I think you have to solve for f(n). You have the RHS = constant, that means you have to look for a f(Pn) = A
and then 2f(Pn) =2A
--------------------
f(Pn)) - 2 f(Pn) =-A =1 ---> A = -1
LHS you have the form of f(n+1) -2f (n) = 0 .The characteristic equation for that is
L(lamda) - 2 = 0
---> L =2
So the form of the function f(n) for the LHS is C *2^n
Now, combine both sides, f(n) =( C * 2^n) -1
when you have f(1) =3 replace to get C
(C*2) -1 =3
---> C = 2
Replace to form of f(n).

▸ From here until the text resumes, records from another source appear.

Computed values

formula  space group  functional  V/N [Å3/atom]
F6 Ga1 Mg1 Na2  R-3, No. 148  r2SCAN+U  12.4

According to BEEF-vdW, Ba₆PtNi(101̄0) surface [P3̄1c, no. 163] (13.2 Å thick film) has a density of states N(E) averaged over approximately EF ± 0.2 eV of 0.889 states/eV per atom.

According to PET-OMAD-S (machine-learned potential), Cs5KS6 [Amm2] has a VRH shear modulus G of 6.78 GPa, a Young's modulus (Voigt–Reuss–Hill average) of 17.79 GPa, a highest phonon frequency at q = 0 for the cell used in the calculation of 477.4 1/cm, a mixing enthalpy with respect to P6̄2m KS and P6̄2m CsS of 0.038 meV/atom, a Poisson's ratio νH in the Hill approximation of 0.312 and a vL (polycrystal) of 2.699 km/s.

According to rev-vdW-DF2, ZrSnS₃Te [Cm, no. 8] has a mean atomic volume of 24.9 Å³ per atom.

At the PBEsol level, a neutral Zr vacancy in Zr2Nb5C3 [R-3m] (40-atom cell, from the pure elements) shows a defect formation enthalpy ΔHf of 2.66 eV.

At the PBEsol level, ordered Sb₃Te₁.₅Se₀.₅ [Pm, no. 6] shows a density of states N(E) averaged over approximately EF ± 0.4 eV of 0.462 states/eV per atom and a mixing enthalpy with respect to R3̄m Sb₃Te₂ and R3̄m Sb₃Se₂ of 4.812 meV/atom.

At the rev-vdW-DF2 level, Ir substituting for Nb (6-fold site) in Nb3Si2 [P4/mbm] (1 in 18) (remark: doubtful: it includes the strain energy of another functional's geometry) shows a substitutional energy of 1.22 eV.

According to MACE-MPA-0 (machine-learned potential), Ca₂Cu₃O₅ [Cmmm, no. 65] has a mean atomic volume of 12.1 Å³ per atom.

At the HSE06 level, MgPb₃S₂Se₂ [R3m, no. 160] shows a calculated minimum direct energy gap of 0.907 eV.

According to HSE06, inverse trirutile Cr₂TeO₆ has a mean atomic volume of 10.3 Å³ per atom. Experiment gives it a volume of 10.35 Å³/atom (diffraction).

According to r2SCAN, the (100) surface of Ba3LaO4 [I4/mmm] (8.0 Å film) has a nearest-neighbor distance averaged over all atoms of 2.535 Å, a slab thickness d between the centres of the outermost atoms of 5.752 Å and a shortest interatomic contact of 2.359 Å.

According to r2SCAN+D3(BJ)-ATM+SOC, ZrBi [P2₁3, no. 198] has a density of states N(E) averaged over approximately EF ± 0.4 eV of 0.474 states/eV per atom.

At the r2SCAN level, Ru₂Rh₃Pt₄(001) surface [C2/m, no. 12] (11.6 Å thick film) shows a density of states N(E) averaged over approximately EF ± 0.2 eV of 1.222 states/eV per atom.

You get the form f(n) = (2 * 2^n )-1
That is the final form to calculate the f of whatever value of n, It no longer depends on the previous term.
if you want to calculate f(17)? f(17) = (2 * 2^17) -1= 262143
Hope this what you need

Answer 4

@amistre64

Answer 5

ida put it in usual notation:\[a_n=2a_{n-1}+1~:~a_1=3\]
\[a_2=2(3)+1=7\]
\[a_3=2(7)+1=15\]
\[a_4=2(15)+1=31\]
\[a_n=2(31)+1=63\]

3 7 15 31 63
4 8 16 32

\[a_n=2^n-1\]

Answer 6

might have my index alittle outta sight

Answer 7

\[a_n=2^{n+1}-1\]might be better for me

Answer 8

which is what you have yes

Answer 9

you miss something, since a(n) = a(n -1) +1
so a (n+2) = a(n+1) +1 = a(n) +1 +1

Answer 10

thnks for medal.

Answer 11

ive seen your method about, but i have never had the time to actually learn it :)

Answer 12

I don't know, from my experience, I have to put everything in neat logic

Answer 13

so, you are genius in the field you never learn before, hat off

Answer 14

my teachers love me ;)

Answer 15

how lucky you are, my profs hate me most